List all the props that, according to the post on studio still life practice, were brought into the college studio, as given in the sentence that begins "Consisting of".
*** Opening Selected text ***
Studio Practice – Task 1: Still Life Pt 7

After practising a couple of set ups at home yesterday, today was the time to bring my props into the college studio.

Consisting of my glass rose lamp, a bunch of pink tulips, a couple of fake butterflies plus a selection of shells & stones the challenge was to interpret a classic still life painting.

Here goes…

Firstly, I set up the glass rose lamp on a black background & took a couple of phone shots.

I then set up the camera with the flash trigger & used a spotlight with barn doors. The following were taken with my Nikon D5500 using the 50mm lens. I did try a couple of shots with manual focus, but my eyesight let me down, so I used automatic focus which works well for me, adjusting the single focal point on the subject.

Next, I tried a composition just using the shells & stones.

Then I tried the tulips in the vase.

The light was quite sharp & not giving me the effect I wanted. Then Clare, my classmate volunteered to help with suggestions on how to use the items that I’d got. First, she suggested taking the flowers out the vase & combine them with some of the shells. Let’s give it a go…

We weren’t totally convinced with the result. There were a couple of shots in that group that did look quite nice, but I wouldn’t have been happy submitting any for my final image.

As the light was quite harsh, Clare suggested using a softbox to diffuse it. This made a major difference as it provided the light I was looking for. I also returned the flowers back into the vase. Something had triggered in my mind’s eye that this was the type of image I was going for.

studio_still_life_practice_03.jpg

 

The light was certainly softer & more even. By then I was quite visually strained & physically drained, so it was time to check out the images on the PC. I personally really liked the last set of images the most so far, with one really standing out for me. However, Zig was going to give me a push in another direction. He really liked the lamp & butterflies, which played on the concept of a classic still life painting. By twisting the subject matter, it subverts the original representation of each of the elements.

Back to the set up with some more shots of the glass rose lamp, butterflies, tulip & shells.

At the time of writing, I wasn’t totally convinced I want to go with any of these images. What I will do is not look at them for a few days & revisit with fresh eyes. Also, to view & discuss them with Zig & the class during the next lesson.

Overall, this was a great practical exercise during which I learnt a lot. It also proved that practice (as usual) makes perfect.
*** Closing Selected text ***
*** Opening Input data ***
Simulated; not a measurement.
{"formula": "Sr3AuIn3Ge2", "space_group": "P-62m", "property": "Bader charges", "method": {"name": "r²SCAN, with Bader's analysis of the density", "program": "our DFT code", "known_error": "In our tests on over 100 crystals, our DFT code's and VASP's mean charges of an element differed by 0.01 e in the median, and by about 0.3 e at most, in perchlorates, where our DFT code's match a calculation with all the electrons."}, "notes": ["A Bader charge is not an oxidation state: in a salt it's usually smaller, and in an alloy it also counts how the atoms share the space.", "Our own script averages the atoms' charges, and gives any maximum of the density on a bond between two like atoms of a non-metal or metalloid to those atoms.", "Electrons between the atoms, as in an electride, count as an atom's unless the density has a maximum there.", "The values leave out spin–orbit coupling."], "values": {"mean_charges_e": {"Sr": 1.34, "Au": -1.31, "In": 0.0, "Ge": -1.37}, "mean_basin_volumes_Å3": {"Sr": 19.6, "Au": 30.0, "In": 26.6, "Ge": 33.1}}, "structure": {"cell": {"a": 7.626, "c": 4.665}, "sites": [["Sr", "3f", 0.4175, 0, 0], ["Au", "1a", 0, 0, 0], ["In", "3g", 0.7559, 0, 0.5], ["Ge", "2d", "1/3", "2/3", 0.5]], "relaxed_in": "r²SCAN", "starting_structure": "a calculated one from the Alexandria database"}, "ground_state": {"method": "r²SCAN", "program": "our DFT code", "energy_above_hull_meV_per_atom": 18, "magnetic_order": "none"}, "run_times": {"this_property": ["Our DFT code, r²SCAN single point with Bader charges (9 atoms, 539 k-points): 35 s on 4 vCPUs (AMD EPYC)."]}}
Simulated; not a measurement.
{"formula": "CoNi12Al3", "space_group": "P4/mmm", "property": "plasma frequency and Fermi velocity", "method": {"name": "r²SCAN", "program": "The DFT code and BoltzTraP2 26.3.1", "known_error": "In our tests on 28 metals, its plasma frequencies missed the measured ones by 13% in the median and were mostly too high, most of all in the magnets Fe and FeSn, at 1.7 and 2.6 times the measured."}, "notes": ["BoltzTraP2 interpolated the bands from 1890 irreducible k-points. The sums over the Fermi surface are at 300 K, without spin–orbit coupling. The plasma frequency is Drude's, unscreened. All electrons are taken to have one mean free path λ, which isn't calculated. Correlations that make electrons heavier are left out.", "These are the figures of the magnetic order that is given, and can change much with that order.", "The remaining notes are on the crystal's structure and ground state.", "r²SCAN puts the magnetic metals Cr, Fe and Co too low in energy beside many of their compounds, so one that has been made can seem unstable, most of all where that element is among its competing phases.", "r²SCAN can give a metal moments that are too large, or that the real one lacks, and can choose the wrong order."], "structure": {"cell": {"a": 3.51, "c": 14.123}, "sites": [["Co", "1a", 0, 0, 0], ["Ni", "1c", 0.5, 0.5, 0], ["Ni", "1d", 0.5, 0.5, 0.5], ["Ni", "2h", 0.5, 0.5, 0.2486], ["Ni", "4i", 0, 0.5, 0.1223], ["Ni", "4i", 0, 0.5, 0.3744], ["Al", "1b", 0, 0, 0.5], ["Al", "2g", 0, 0, 0.25]], "relaxed_in": "r²SCAN", "starting_structure": "a calculated one from the Alexandria database"}, "values": {"plasma_frequency_eV": 3.89, "rms_fermi_velocity_1e5_m_per_s": 3.36, "resistivity_times_mean_free_path_1e-16_ohm_m2": 13.1, "lowest_plasma_frequency_eV": 3.1, "highest_plasma_frequency_eV": 4.23, "resistivity_times_mean_free_path_along_best_axis_1e-16_ohm_m2": 11.2, "resistivity_times_mean_free_path_along_worst_axis_1e-16_ohm_m2": 20.2, "spin_polarisation_of_current_percent": 34}, "ground_state": {"method": "r²SCAN", "program": "dft", "energy_above_hull_meV_per_atom": 6, "magnetic_order": "ferromagnetic"}, "notes_on_the_results": {"notes": ["The plasma frequency is 4.23 eV in the ab plane and 3.10 along c, with a root mean square of 3.89.", "The resistivity times λ is 11.2 × 10⁻¹⁶ Ω m² in the ab plane and 20.2 along c, with a harmonic mean of 13.1.", "The mean plasma frequency is 3.19 eV for the majority spin and 2.23 eV for the minority spin, which add in squares. In these sums the two spins have 0.11 and 0.44 states per eV and atom, with root-mean-square velocities of 6.10 and 2.16 × 10⁵ m/s. With one relaxation time, the current's spin polarisation is 34%, in favour of the majority spin."]}, "run_times": {"this_property": ["r²SCAN single point with band energies, 22 runs (16 atoms, 1,176 k-points, spin-polarised): from 50 s (bands at 57 k-points) to 3.0 min (bands at 154 k-points) on 16 vCPUs, summing to 29 min.", "BoltzTraP2, band interpolation and Boltzmann transport, 5 runs (16 atoms): from 13 s (28 bands, 308 irreducible k-points) to 36 s (28 bands, 1,890 irreducible k-points) on 4 vCPUs (Intel Xeon), summing to 96 s.", "Together these used 8.0 vCPU-hours."]}}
*** Closing Input data ***
Result for this task:
The props were a glass rose lamp, a bunch of pink tulips, a couple of fake butterflies, and a selection of shells and stones.